**Task instructions:**
**A)** According to the guide on extending binary analysis, which hash algorithm does PeSectionConfig list as the initial value of its HashAlgorithms property?
**B)** Decide whether each of these statements agrees with the guide on extending binary analysis, answering yes or no and quoting the deciding words exactly: (i) The current implementation already handles PE binaries as well as ELF. (ii) Custom backport detection logic is among the things that can be added. (iii) In PeSectionConfig, ExtractVersionInfo is set to false by default.
[Passage — start]
15 KiB
15 KiB
Extending Binary Analysis
This guide explains how to add support for new binary formats or custom section extractors to the binary diff attestation system.
Overview
The binary analysis system is designed for extensibility. You can add support for:
- New binary formats (PE, Mach-O, WebAssembly)
- Custom section extractors (additional ELF sections, custom hash algorithms)
- Verdict classifiers (custom backport detection logic)
Architecture
Core Interfaces
+---------------------------+ +----------------------+ +-------------------+
| IElfSectionHashExtractor |--->| BinaryDiffService |--->| BinaryDiffFinding |
+---------------------------+ +----------------------+ +-------------------+
Key Interfaces
/// <summary>
/// Extracts section hashes from ELF binaries.
/// </summary>
public interface IElfSectionHashExtractor
{
Task<ElfSectionHashSet?> ExtractAsync(
string elfPath,
CancellationToken cancellationToken = default);
Task<ElfSectionHashSet?> ExtractFromBytesAsync(
ReadOnlyMemory<byte> elfBytes,
string virtualPath,
CancellationToken cancellationToken = default);
}
Future multi-format support (PE, Mach-O) will introduce format detection and dedicated extractors similar to the ELF interface above.
Adding a New Binary Format
The current implementation is ELF-only. The steps below describe the intended shape for adding PE or Mach-O support; adjust interfaces as they are introduced.
Step 1: Define Configuration
// src/Scanner/__Libraries/StellaOps.Scanner.Contracts/PeSectionConfig.cs
namespace StellaOps.Scanner.Contracts;
/// <summary>
/// Configuration for PE section hash extraction.
/// </summary>
public sealed record PeSectionConfig
{
/// <summary>Sections to extract hashes from.</summary>
public ImmutableArray<string> Sections { get; init; } = [".text", ".rdata", ".data", ".rsrc"];
/// <summary>Hash algorithms to use.</summary>
public ImmutableArray<string> HashAlgorithms { get; init; } = ["sha256"];
/// <summary>Maximum section size to process (bytes).</summary>
public long MaxSectionSize { get; init; } = 100 * 1024 * 1024; // 100MB
/// <summary>Whether to extract version resources.</summary>
public bool ExtractVersionInfo { get; init; } = true;
}
Step 2: Implement the Extractor
// src/Scanner/StellaOps.Scanner.Analyzers.Native/Hardening/PeSectionHashExtractor.cs
namespace StellaOps.Scanner.Analyzers.Native;
public sealed class PeSectionHashExtractor : ISectionHashExtractor<PeSectionConfig>
{
private readonly TimeProvider _timeProvider;
private readonly ILogger<PeSectionHashExtractor> _logger;
public PeSectionHashExtractor(
TimeProvider timeProvider,
ILogger<PeSectionHashExtractor> logger)
[Passage — finish]
[Available data — start]
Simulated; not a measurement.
{"formula": "NaLa2RuO6", "space_group": "P2_1/c", "property": "Mössbauer parameters", "of": {"nucleus": "99Ru"}, "method": {"name": "r²SCAN", "program": "dft", "known_error": "In our tests its isomer shifts missed 11 measured ones by 0.06 mm/s on average, of a range of 1.9."}, "notes": ["The parameters are for atoms at rest. Velocities are for the γ ray of 89.4 keV. The coupling is eQVzz, for the excited level's tabulated quadrupole moment Q of +231 mb (Stone, IAEA, INDC(NDS)-0833, 2021).", "The hyperfine field rests on the calculated magnetic order, leaves out its orbital and dipolar parts, which can be as large, and isn't given as a value. In our tests on two oxides, with parallel spins, it was 0.9 and 2.9 times the measured one.", "The isomer shift is against Ru metal, from the density at the nucleus by a straight line that is fitted to the measured shifts of 11 sites. Four of those are complex ions, which we calculated in salts of our own choice. We haven't compared this nucleus's calculated couplings with measured ones.", "The gradients are those of the magnetic state, whose order, uneven filling of the orbitals or slight distortion can give a site a gradient or an asymmetry that the structure's symmetry forbids.", "The gradient at Ru depends on how its open d shell is filled, which spin–orbit coupling, left out here, can change. In our tests on four salts of Fe with nearly degenerate d orbitals, the splittings were mostly 1.6 to 3 times too large.", "The remaining notes are on the crystal's structure and ground state.", "r²SCAN can choose the wrong magnetic order, or give one to a crystal that really has none."], "caution": "The crystal's structure or ground state is in some doubt; see the notes after the results.", "values": {"sites": {"Ru": {"isomer_shift_mm_per_s": 0.07, "quadrupole_coupling_mm_per_s": 0.1, "Vzz_1e21_V_per_m2": 1.28, "asymmetry": 0.78, "Vzz_axis": "towards a neighbouring O", "contact_hyperfine_field_T": null}}}, "structure": {"cell": {"a": 5.604, "b": 5.929, "c": 9.745, "beta": 124.61}, "sites": [["Na", "2a", 0, 0, 0], ["La", "4e", 0.2317, 0.0641, 0.7476], ["Ru", "2d", 0.5, 0, 0.5], ["O", "4e", 0.1657, 0.1759, 0.4518], ["O", "4e", 0.2692, 0.7221, 0.4393], ["O", "4e", 0.3748, 0.041, 0.2693]], "relaxed_in": "r²SCAN", "starting_structure": "a measured one from the Crystallography Open Database"}, "ground_state": {"method": "r²SCAN", "program": "dft", "energy_above_hull_meV_per_atom": 0, "magnetic_order": "antiferromagnetic"}, "notes_on_the_results": {"notes": ["At Ru the calculation gives a contact hyperfine field of size 49.3 T.", "By Löwdin's projections, Ru's d orbitals hold 5.96 electrons, and dxy + dx²−y² − (dxz + dyz)/2 − dz² is 0.00, with z along the axis of Vzz. These counts move charge from anions to cations, so they compare only between sites with like neighbours, and to about 0.03 electron. A positive imbalance makes Vzz more positive, but uneven p orbitals, which aren't counted, often outweigh it.", "The remaining notes are on the crystal's structure and ground state.", "Without a U, the gap in r²SCAN of a compound with moments on an open d shell can be several times too narrow.", "The ground state leaves out spin–orbit coupling, which is strong on Ru, and can change or remove the moments, and with them the order and any gap."]}, "run_times": {"this_property": ["r²SCAN single point with electric field gradients (20 atoms, 150 k-points, spin-polarised): 36 s on 16 vCPUs (AMD EPYC).", "r²SCAN single point (20 atoms, 150 k-points, spin-polarised): 56 s on 16 vCPUs (AMD EPYC).", "Together these used 25 vCPU-minutes."]}}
[Available data — finish]
**Answers in order:**
**A)** sha256

**B)**
(i) No: "The current implementation is ELF-only."
(ii) Yes: "Verdict classifiers (custom backport detection logic)"
(iii) No: "public bool ExtractVersionInfo { get; init; } = true;"